Eresman told a conference call that along with partner Apache it expects to drill 24 gross wells in Horn River (where EnCana has about 260,000 net acres) this year, down from the previously scheduled 40, while increasing the number of fractures along each well to about 14 from eight. By reducing the number of wells, the partnership can minimize its environmental footprint.
Longer wells more economic Graham said EnCana believes it is a “bit more economic” to extend the wells and increase the number of fracs and, in trading data between the company’s Canadian Foothills and U.S.A. divisions, “it seems the bigger the frac the more productivity you can get out of them.”
He said the latest well to come on stream had 10 fracs and yielded a 30-day initial production rate of 8 million cubic feet per day, declining to about half after eight months of production — a 50 percent first-year decline rate, which he described as “very encouraging,” adding that 7 billion cubic feet should be recovered from the well.
Graham said the company estimates it can lower the cost per frac to C$750,000 from C$1 million.
In the Montney play, Graham said EnCana drilled 15.5 net horizontal wells in the first quarter and plans 60 for the year, buoyed by results that include 30-day initial production rates of more than 4 million cubic feet per day for each well, or 500,000 cubic feet on a fracture interval basis, Eresman said.

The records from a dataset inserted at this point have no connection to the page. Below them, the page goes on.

When an O atom (neighbours Ga at 1.89 Å (which has 3 O), In at 2.12 Å (5 O), In at 2.31 Å (5 O), In at 2.38 Å (6 O); 3.38 Å from the defect) at an O vacancy (charge +1; the missing O was bonded to 3 Ga; nearest metals Ga at 1.8 Å, Ga at 2.0 Å, Ga at 2.2 Å, In at 3.3 Å and Ga at 3.4 Å) in amorphous indium-gallium oxide (1:2 In:Ga) is calculated with HSE06 on r²SCAN geometries (remark: a learned potential made the glass; this form is never the stable one in HSE06), the atomic s spin population ρs in the PAW sphere is 0.006 electrons and the p component of the local spin magnetization in the PAW sphere is 0.074 electrons.
We ran r²SCAN+rVV10 on Al on Hf's site in 1T-HfS2 (P-3m1) and found that its distance between Al and its nearest neighbor S in the -1 charge state is 2.45 Å and its distance of the Al atom from the lattice site, charge -1 is 0.01 Å.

Simulation summary

formula & space group & theory & formation energy from the elements [eV per atom] \\
\hline
Cs6Br2Cl3F & C2/m & r²SCAN+rVV10 & -2.3 \\
Ce$_2$FePt$_3$Si$_4$ & No. 115 & r²SCAN & -1.0 \\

“The Montney is responding to the same technology we are using in the shale plays (the long-reach, multiple-fracture horizontal wells),” he said. The standard approach involves four to eight wells per section, with wells averaging a length of 5,200 to 6,600 feet, with about eight fractures per well.
In the emerging Haynesville shale play, straddling the Texas-Louisiana border, where its major partner is Royal Dutch Shell, EnCana has doubled its capital spending for 2009 to US$580 million by transferring savings from elsewhere in the company as the result of an internal challenge to reduce budgeted spending by 10 percent.
Jeff Wojahn, president of the USA division, said the 50 net wells will be focused on understanding the resource and meeting deadlines to retain prospective lands, where EnCana holds a net 435,000 acres, including a net 63,000 acres of mineral rights.
Although cautious about potential outcomes, the initial productivity rates and pressures are “very strong and in line with industry reports,” he said.
Cost of wells lowered In addition, by reducing its spud-to-rig release times, rig moves and the run time on directional tools, EnCana has lowered the cost of its latest three wells by about 30 percent to US$9 million.
Getting Haynesville gas to market involves a commitment to 150 million cubic feet per day of capacity on the proposed Boardwalk Pipeline Partners’ Gulf South Pipeline expansion and another 500 million cubic feet per day on the proposed Energy Transfer Partners Tiger Pipeline.
The objective is to make Haynesville “one of the most important pieces in the future of EnCana’s gas production,” said Eresman, adding that his company is “quickly moving to 50 percent (production from the U.S.). Based on our growth rate in the U.S., you could see the U.S. dominate our production in the future.”